The changing face of the pound
Millennials may never have known the £1 as anything other than a coin, but it caused quite a stir when it replaced the old green bank note back in April 1983.
The decision was taken to replace the note with a coin following a general decline in purchasing power in the early 80s, which meant that smaller denominations were in constant use.
The notes only lasted an average of nine months, whereas coins have a lifespan of 40 years or more, so it made sense for the Bank of England to introduce a much longer-lasting alternative.1
The coin, comprised of 70% copper, 24.5% zinc and 5.5% nickel, had a distinct gold colour and was 2.80mm thick to help distinguish it from other coins in circulation.

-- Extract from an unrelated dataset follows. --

["Ru", 3.454, 0.136, 10.401], ["Ru", 4.243, 5.167, 10.656], ["Ru", 4.6, 2.514, 10.732], ["Ru", 4.981, 10.151, 10.905], ["Ru", 5.361, 7.547, 10.965], ["Ru", 11.374, 4.819, 11.229], ["Ru", 1.996, 2.173, 11.306], ["Ru", 12.081, 9.763, 11.453], ["Ru", 12.484, 7.177, 11.516], ["Ru", 8.737, 4.428, 11.749], ["Ru", 9.113, 1.788, 11.793], ["Ru", 9.46, 9.413, 11.996], ["Ru", 9.847, 6.806, 12.031], ["Ru", 6.112, 4.049, 12.294], ["Ru", 6.473, 1.41, 12.312], ["Ru", 6.849, 9.037, 12.533], ["Ru", 7.233, 6.425, 12.604], ["Ru", 3.494, 3.682, 12.821], ["Ru", 3.865, 1.058, 12.868], ["Ru", 4.23, 8.679, 13.082], ["Ru", 4.612, 6.069, 13.12], ["Ru", 10.599, 3.318, 13.359], ["Ru", 1.238, 0.694, 13.392], ["Ru", 11.343, 8.308, 13.608], ["Ru", 11.724, 5.694, 13.667], ["Ru", 7.978, 2.935, 13.879], ["Ru", 8.358, 0.319, 13.929], ["Ru", 8.727, 7.935, 14.151], ["Ru", 9.104, 5.329, 14.198], ["Ru", 5.363, 2.584, 14.428], ["Ru", 9.844, 10.302, 14.465], ["Ru", 6.1, 7.571, 14.693], ["Ru", 6.482, 4.955, 14.731], ["Ru", 2.739, 2.21, 14.957], ["Ru", 7.223, 9.929, 15.0], ["Ru", 3.484, 7.196, 15.219], ["Ru", 3.861, 4.584, 15.27], ["Ru", 9.854, 1.84, 15.492], ["Ru", 4.6, 9.572, 15.54], ["Ru", 10.597, 6.833, 15.76], ["Ru", 10.976, 4.22, 15.804], ["Ru", 7.234, 1.475, 16.033], ["Ru", 11.716, 9.2, 16.075]], "upper_crystal": {"fills_the_heights_above_A": 16.184, "vectors_A": [[-9.7382, 0.0, 0.0], [-4.1066, -10.3436, 0.0], [0.7426, 4.988, 0.2679]], "atoms_A": [["Ru", 7.976, 6.462, 16.296], ["Ru", 8.354, 3.846, 16.34]]}}, "run_times": ["relaxations of the guest in the boundary's holes, on the learned potential PET-MAD (238 atoms): 873 s on 32 vCPUs (Intel Xeon).", "r²SCAN relaxation of the boundary with its guest, in our DFT code (238 atoms): 598 s on 32 vCPUs (AMD EPYC 9755).", "r²SCAN single points of the grains' perfect crystals, in our DFT code, 2 runs (2 atoms): 12 to 17 s each on one H200.", "r²SCAN relaxation of the clean boundary, in our DFT code (236 atoms): 12 s on one H200.", "relaxations of the guest in the perfect crystal's holes, on the learned potential PET-MAD (145 atoms): 98 s on 32 vCPUs (AMD EPYC).", "r²SCAN relaxation of the guest in the perfect crystal, in our DFT code, 3 runs (144 to 145 atoms): 16 to 20 s each on one H200.", "r²SCAN single point of the perfect supercell, in our DFT code, 2 runs (144 atoms): 11 to 66 s each on one H200.", "r²SCAN single point of the guest in the perfect crystal, in our DFT code (144 atoms): 110 s on one H200.", "PBEsol relaxation of the bulk, in our DFT code (2 atoms): 8 s on 16 vCPUs (AMD EPYC).", "PBEsol single point of the guest in the perfect crystal, in our DFT code (144 atoms): 58 s on one H200.", "PBEsol single point of the perfect supercell, in our DFT code (144 atoms): 40 s on one H200.", "RPBE relaxation of the bulk, in our DFT code (2 atoms): 9 s on 16 vCPUs (AMD EPYC).", "RPBE single point of the guest in the perfect crystal, in our DFT code (144 atoms): 67 s on one H200.", "RPBE single point of the perfect supercell, in our DFT code (144 atoms): 44 s on one H200.", "r²SCAN single point of the bicrystal with its guests, in our DFT code (238 atoms): 98 s on one H100.", "PBEsol single point of the bicrystal with its guests, in our DFT code (238 atoms): 50 s on one H100.", "PBEsol single points of the grains' perfect crystals, in our DFT code (2 atoms): 13 s on one H200.", "RPBE single point of the bicrystal with its guests, in our DFT code (238 atoms): 51 s on one H100.", "RPBE single points of the grains' perfect crystals, in our DFT code (2 atoms): 9 s on one H200.", "r²SCAN single point of the bicrystal, in our DFT code (236 atoms): 94 s on one H200.", "PBEsol single point of the bicrystal, in our DFT code (236 atoms): 50 s on one H200.", "RPBE single point of the bicrystal, in our DFT code (236 atoms): 46 s on one H200.", "r²SCAN transmission in our DFT code (344 atoms): 363 s on one H100.", "PBEsol transmission in our DFT code (344 atoms): 315 s on one H100.", "LAK transmission in our DFT code (344 atoms): 367 s on one H100.", "r²SCAN transmission in our DFT code (343 atoms): 329 s on one H200.", "PBEsol transmission in our DFT code (343 atoms): 279 s on one H200.", "LAK transmission in our DFT code (343 atoms): 324 s on one H200.", "r²SCAN relaxation of the boundary with its guests taken out again, in our DFT code (236 atoms): 611 s on 32 vCPUs (AMD EPYC 9755)."]}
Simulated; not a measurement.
{"formula": "B8O", "space_group": "Cm", "property": "large polarons", "method": {"name": "r²SCAN, by Fröhlich's model and Feynman's solution of it, from the band masses, the Born charges and the vibrations at Γ", "program": "dft", "known_error": "In our tests on six simple semiconductors and halides, the electrons' coupling lay within 20% of the value that follows from measurements in five (listed by Devreese, arXiv:cond-mat/0004497) and was half of it in CuCl (whose measured phonon we took from memory), and holes, edges of d or f bands and compounds of Pb, Bi or Po weren't tested."}, "notes": ["Masses are in electron masses, at the polar phonons' energy from each band edge, and α is the Fröhlich coupling. The model leaves out short-range forces, which can trap a carrier whatever its α.", "The remaining notes are on the crystal's structure and ground state.", "The gap in r²SCAN is typically 20 to 30% too narrow, by our tests."], "values": {"electron_frohlich_coupling": 0.16, "electron_polaron_binding_meV": 18, "electron_polaron_mass_m_e": 1.0, "hole_frohlich_coupling": 0.124, "hole_polaron_binding_meV": 14, "hole_polaron_mass_m_e": 0.58, "mean_longitudinal_polar_phonon_meV": 112}, "structure": {"cell": {"a": 8.77, "b": 5.301, "c": 9.117, "beta": 110.2}, "sites": [["B", "2a", 0, 0, 0], ["B", "2a", 0.0739, 0, 0.655], ["B", "2a", 0.2031, 0, 0.9864], ["B", "2a", 0.3724, 0, 0.1438], ["B", "2a", 0.4973, 0, 0.4758], ["B", "2a", 0.5792, 0, 0.1527], ["B", "2a", 0.7053, 0, 0.4829], ["B", "2a", 0.8664, 0, 0.6534], ["B", "4b", 0.0023, 0.2204, 0.2065], ["B", "4b", 0.0751, 0.2609, 0.9216], ["B", "4b", 0.0768, 0.2349, 0.4134], ["B", "4b", 0.2022, 0.1659, 0.8186], ["B", "4b", 0.2068, 0.3305, 0.3138], ["B", "4b", 0.3672, 0.3344, 0.8245], ["B", "4b", 0.3714, 0.1698, 0.3094], ["B", "4b", 0.4949, 0.2373, 0.7179], ["O", "2a", 0.1029, 0, 0.5047], ["O", "2a", 0.4654, 0, 0.6264], ["O", "2a", 0.6107, 0, 0.0067]], "relaxed_in": "r²SCAN", "starting_structure": "a calculated one from the Materials Project"}, "ground_state": {"method": "r²SCAN", "program": "dft", "energy_above_hull_meV_per_atom": 20, "magnetic_order": "none"}, "notes_on_the_results": {"notes": ["ε∞ is 6.35 and ε₀ is 6.97, and 1/ε∞ − 1/ε₀, as a mean over directions, is 0.0141. The longitudinal polar modes that screen most lie between 62 and 142 meV.", "Electrons: the conductivity mass is 0.97, and α uses ⟨√m⟩² = 1.2. Summed over the polar modes, α is 0.16, and with a mean phonon of 112 meV the length √(ħ/2mω) is 5.4 Å. That is only a few atomic spacings, so the model's values are rough. The polaron is bound by 18.0 meV, and its mass is 1.0. With the band's anisotropy, the coupling is taken to add to the polaron's mass as α = 0.21 would in a round band. By direction and band, the masses run from about 0.47 to 2.8 or more, so one mass stands for them only roughly.", "Holes: the conductivity mass is 0.56, and α uses ⟨√m⟩² = 0.58. Summed over the polar modes, α is 0.12, and with a mean phonon of 113 meV the length √(ħ/2mω) is 7.6 Å. The polaron is bound by 14.0 meV, and its mass is 0.58."]}, "run_times": {"this_property": ["r²SCAN DFPT Γ-point phonons, permittivity and Born charges with their ground state (27 atoms, 75 k-points, further k-points of its own for the field's response): 65 s on 16 vCPUs (AMD EPYC).", "r²SCAN single point with band energies, 2 runs (27 atoms, 63 k-points): 17 s (bands at 196 k-points) and 17 s (bands at 105 k-points) on 16 vCPUs (AMD EPYC).", "r²SCAN single point with band energies (27 atoms, 63 k-points, bands at 11 k-points): 12 s on 4 vCPUs (AMD EPYC).", "Together these used 27 vCPU-minutes."]}}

This version of the pound was only to last for 30 years, however, and was replaced in March 2017 by a new 12-sided £1 coin, which is much more difficult to fake than the round £1 coin. According to some reports, around one in 30 of the old round £1 coins was a counterfeit.2
Factors affecting the value of the pound
Of course, the pound doesn’t just change in appearance over time. Its value also fluctuates against other currencies, with several different factors driving changes, including economic and political events, interest rate movements and inflation.
Higher interest rates, for example, tend to attract foreign buyers seeking higher returns, which provides sterling with a boost. Conversely, when interest rates fall, the pound weakens, making imports more expensive which in turn bumps up the cost of living.

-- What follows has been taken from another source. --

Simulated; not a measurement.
{"formula": "KLi2PbF8", "space_group": "P-1", "property": "band gap", "method": {"name": "HSE06, without phonons or spin–orbit coupling, but for the values that name the coupling", "program": "dft", "known_error": "We have no test on such magnets, and in our tests on 44 magnetic insulators of 3d metals HSE06 missed the measured gap by 0.7 eV on average."}, "notes": ["The least direct gap is taken within one spin.", "That is with the moments along c, and is only an estimate, since a magnet's band edges may be other states in the two methods.", "Coordinates of k are in the reciprocal axes of the conventional cell.", "The remaining notes are on the crystal's structure and ground state.", "r²SCAN can choose the wrong magnetic order, or give one to a crystal that really has none."], "caution": "The crystal's structure or ground state is in some doubt; see the notes after the results.", "values": {"band_gap_eV": 4.25, "gap_type": "indirect", "valence_top_at": "zone-boundary point k = (0.5, −0.5, 0)", "conduction_bottom_at": "zone-boundary point k = (0.5, 0, 0)", "least_direct_gap_eV": 4.3, "least_direct_gap_at": "zone-boundary point k = (0.5, 0, 0)", "band_gap_with_spin_orbit_eV": 4.25, "sizes_of_the_largest_moments_within_atomic_spheres_μB": {"F": 0.48}}, "structure": {"cell": {"a": 4.751, "b": 4.731, "c": 7.652, "alpha": 92.48, "beta": 91.02, "gamma": 92.49}, "sites": [["K", "1a", 0, 0, 0], ["Li", "2i", 0.476, 0.5088, 0.2979], ["Pb", "1b", 0, 0, 0.5], ["F", "2i", 0.2357, 0.1703, 0.3028], ["F", "2i", 0.2276, 0.2026, 0.7065], ["F", "2i", 0.2795, 0.6715, 0.5026], ["F", "2i", 0.3325, 0.5604, 0.0606]], "relaxed_in": "r²SCAN", "starting_structure": "a calculated one from the Alexandria database"}, "ground_state": {"method": "r²SCAN", "program": "dft", "energy_above_hull_meV_per_atom": 52, "band_gap_eV": 2.35, "band_gap_with_spin_orbit_eV": 2.35, "magnetic_order": "ferromagnetic", "kind_of_order_is_decided_in_this_method": false}, "notes_on_the_results": {"notes": ["Both edges belong to the minority spin.", "Spin–orbit coupling doesn't change the gap in r²SCAN on this structure, and so is taken not to change HSE06's.", "The remaining notes are on the crystal's structure and ground state.", "The magnetic order is undecided, since the lowest states are too close to rank with confidence.", "The gap depends on the order: in r²SCAN and on the same k-points, another state, with opposed spins and no net moment, has a gap that is 0.05 eV wider."]}, "run_times": {"this_property": ["HSE06 single point with band energies (12 atoms, 50 k-points, bands at 8 k-points, spin-polarised): 48 s on 16 vCPUs (Intel Xeon)."]}}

Sterling has experienced something of a rollercoaster ride since the vote for Brexit some three years ago, with ongoing political uncertainty continuing to exert pressure.

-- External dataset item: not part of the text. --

0.3333, 0.5, 0.2231], ["C", 0.5, 0.8333, 0.2231], ["C", 0.5, 0.3333, 0.2231], ["C", 0.6667, 0.6667, 0.2231], ["C", 0.8333, 0.0, 0.2231], ["C", 0.6667, 0.1667, 0.2231], ["C", 0.8333, 0.5, 0.2231], ["C", 0.0, 0.8333, 0.2231], ["C", 0.0, 0.3333, 0.2231], ["H", 0.1667, 0.6667, 0.2454], ["H", 0.3333, 0.0, 0.2454], ["H", 0.1667, 0.1667, 0.2454], ["H", 0.3333, 0.5, 0.2454], ["H", 0.5, 0.8333, 0.2454], ["H", 0.5, 0.3333, 0.2454], ["H", 0.6667, 0.6667, 0.2454], ["H", 0.8333, 0.0, 0.2454], ["H", 0.6667, 0.1667, 0.2454], ["H", 0.8333, 0.5, 0.2454], ["H", 0.0, 0.8333, 0.2454], ["H", 0.0, 0.3333, 0.2454], ["B", 0.1279, 0.0828, 0.8862], ["O", 0.1658, 0.8338, 0.604], ["B", 0.0876, 0.5293, 0.911], ["O", 0.6799, 0.8553, 0.9662], ["B", 0.0703, 0.1147, 0.7826], ["O", 0.5279, 0.531, 0.9667], ["O", 0.9333, 0.0547, 0.7779], ["O", 0.3949, 0.5721, 0.6474], ["O", 0.3553, 0.132, 0.7459], ["O", 0.8379, 0.9512, 0.6434], ["O", 0.4213, 0.5306, 0.6976], ["B", 0.6556, 0.2915, 0.8664], ["O", 0.1046, 0.8899, 0.6479], ["B", 0.5411, 0.9238, 0.6799], ["O", 0.0242, 0.0314, 0.8665], ["O", 0.5307, 0.4137, 0.721], ["O", 0.904, 0.7687, 0.6767], ["P", 0.9594, 0.0148, 0.8369], ["B", 0.3851, 0.9722, 0.8021], ["O", 0.3563, 0.8648, 0.9302], ["O", 0.1731, 0.8036, 0.9645], ["B", 0.9349, 0.7529, 0.7629], ["O", 0.2751, 0.6459, 0.6829], ["O", 0.1352, 0.2908, 0.9652], ["B", 0.6319, 0.1244, 0.7756], ["O", 0.9866, 0.7508, 0.7916], ["B", 0.8571, 0.3051, 0.9003], ["O", 0.0052, 0.1569, 0.9252], ["O", 0.8, 0.7212, 0.76], ["O", 0.5705, 0.6447, 0.7386], ["O", 0.8538, 0.6525, 0.6041], ["O", 0.4797, 0.5196, 0.6056], ["O", 0.6684, 0.0318, 0.6965], ["O", 0.6357, 0.3459, 0.6837], ["O", 0.6444, 0.2586, 0.7746], ["O", 0.7661, 0.9459, 0.9204], ["O", 0.1973, 0.19, 0.7705], ["O", 0.0986, 0.8143, 0.8387], ["O", 0.0379, 0.7876, 0.7442], ["B", 0.7342, 0.821, 0.6328], ["O", 0.2086, 0.6613, 0.8569], ["O", 0.331, 0.9204, 0.6416], ["O", 0.7795, 0.3411, 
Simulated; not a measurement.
{"formula": "LiNO3", "space_group": "R-3c", "property": "relaxed structure and ground state", "method": {"name": "HSEsol", "program": "dft", "in_general": "The crystal is relaxed with density functional theory in a plane-wave PAW code, using HSEsol, a hybrid of PBEsol with a quarter of exact exchange at short range, with spin. DFT starts from a learned potential's guess (PET-MAD or PET-OMat) where that lies near the starting structure, and from the starting structure too where the guess goes far. A few collinear magnetic orders are tried wherever a moment survives, and the relaxation keeps the starting symmetry unless such an order lowers it. All this is at 0 K, for perfectly ordered crystals, without zero-point energy, spin–orbit coupling, a Hubbard U or long-range dispersion forces. Here r²SCAN relaxes each crystal first and searches its magnetic orders. HSEsol then relaxes it again on a coarser k-mesh, and its energy is corrected to the usual mesh by the change that r²SCAN shows between the two. In HSE06, where we tested it, that leaves an error of about 2 meV per atom in an insulator, and up to 20 in a metal. Where both functionals give a crystal no moments and a gap of over 0.15 eV, and r²SCAN shows that the coarser mesh displaces its structure, that is corrected in the same way.", "caveats": ["HSEsol keeps HSE06's screening length, which HSE06's authors chose partly by its agreement with 13 solids' measured band gaps, and this crystal may have been among them."]}, "structure": {"cell": {"a": 4.644, "c": 14.902}, "sites": [["Li", "6b", 0, 0, 0], ["N", "6a", 0, 0, 0.25], ["O", "18e", 0.2658, 0, 0.25]], "relaxed_in": "HSEsol", "starting_structure": "a calculated one from the Materials Project", "before_relaxation": {"space_group": "R-3c", "cell": {"a": 4.655, "c": 14.836}, "sites": [["Li", "6b", 0, 0, 0], ["N", "6a", 0, 0, 0.25], ["O", "18e", 0.2702, 0, 0.25]]}}, "values": {"volume_Å3_per_atom": 9.28, "density_g_per_cm3": 2.47, "formation_energy_eV_per_atom": -1.044, "band_gap_eV": 5.26, "least_direct_gap_eV": 5.68, "magnetic_order": "none"}, "notes_on_the_results": {"notes": ["Relaxed LiNO₃: space group R-3c, 10 atoms in the primitive cell, 9.28 Å³ per atom, 2.47 g/cm³", "Neighbours: Li has 6 O at 2.13 Å [LiO₆ octahedron]. N has 3 O at 1.23 Å. O has 1 N at 1.23 Å and 2 Li at 2.13 Å. The shortest Li–Li distance is 3.65 Å.", "Formation energy: −1.044 eV per atom, from bcc Li (space group Im-3m), N₂ molecules and O₂ molecules.", "Magnetism: no moments.", "r²SCAN had relaxed the crystal to 9.44 Å³ per atom.", "Band gap (HSEsol): 5.26 eV, indirect, from a point near k = (0.24, 0.38, 1) to a point near k = (0, 0, 0.75). The least direct gap is 5.68 eV, at the zone-boundary point k = (0, 0.5, 1). The nitrate ion also absorbs light near 4.1 eV, by an excitation within the ion, which a band gap leaves out (in water at 303 nm: Holliman et al., 2017, Sci. Rep. 7, 11105). On this structure r²SCAN's gap is 3.78 eV, and its least direct gap is 4.17 eV. Here k is in the reciprocal axes of the conventional cell."]}, "run_times": {"this_calculation": ["r²SCAN single point, 4 runs (10 atoms): from 3 s (50 k-points) to 5 s (448 k-points) on 4 vCPUs (AMD EPYC), summing to 16 s.", "r²SCAN relaxation (10 atoms, 108 k-points, 5 steps): 4 s on 4 vCPUs (AMD EPYC).", "HSEsol relaxation (10 atoms, 50 k-points, 5 steps): 26 s on 16 vCPUs (Intel Xeon).", "r²SCAN single point with band energies, 3 runs (10 atoms, 100 k-points): from 3 s (bands at 25 k-points) to 5 s (bands at 92 k-points) on 4 vCPUs (AMD EPYC), summing to 12 s.", "HSEsol single point with band energies (10 atoms, 4×4×4 k-mesh, bands at 3 k-points): 10 s on 16 vCPUs (Intel Xeon).", "Together these used 12 vCPU-minutes."]}}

In February the pound reached a 21-month high against the euro after the Prime Minister Theresa May agreed to give MPs a vote on whether to extend Article 50 rather than leave with no deal,3 but then fell back again in March following the announcement that there would be a Brexit delay.4
Greater clarity over exactly how and when Brexit will take place could potentially bring a period of greater stability for the pound, but there are no guarantees.
How currency movements affect UK investments
When the pound rises or falls in value, this can have a big impact on UK investments. Often sterling weakness benefits UK investors, as many of the multinational companies listed on the FTSE 100 index of Britain’s biggest companies earn much of their revenues abroad. This means that when the value of the pound falls, foreign profits are boosted when converted back into sterling, and vice versa.
However, a weaker pound is often less positive for smaller UK companies who may not operate overseas, as it reduces the buying power of their customers here.
It’s impossible to know which direction sterling will move in next, but given current political and economic uncertainty, it arguably makes sense to prepare for ongoing volatility.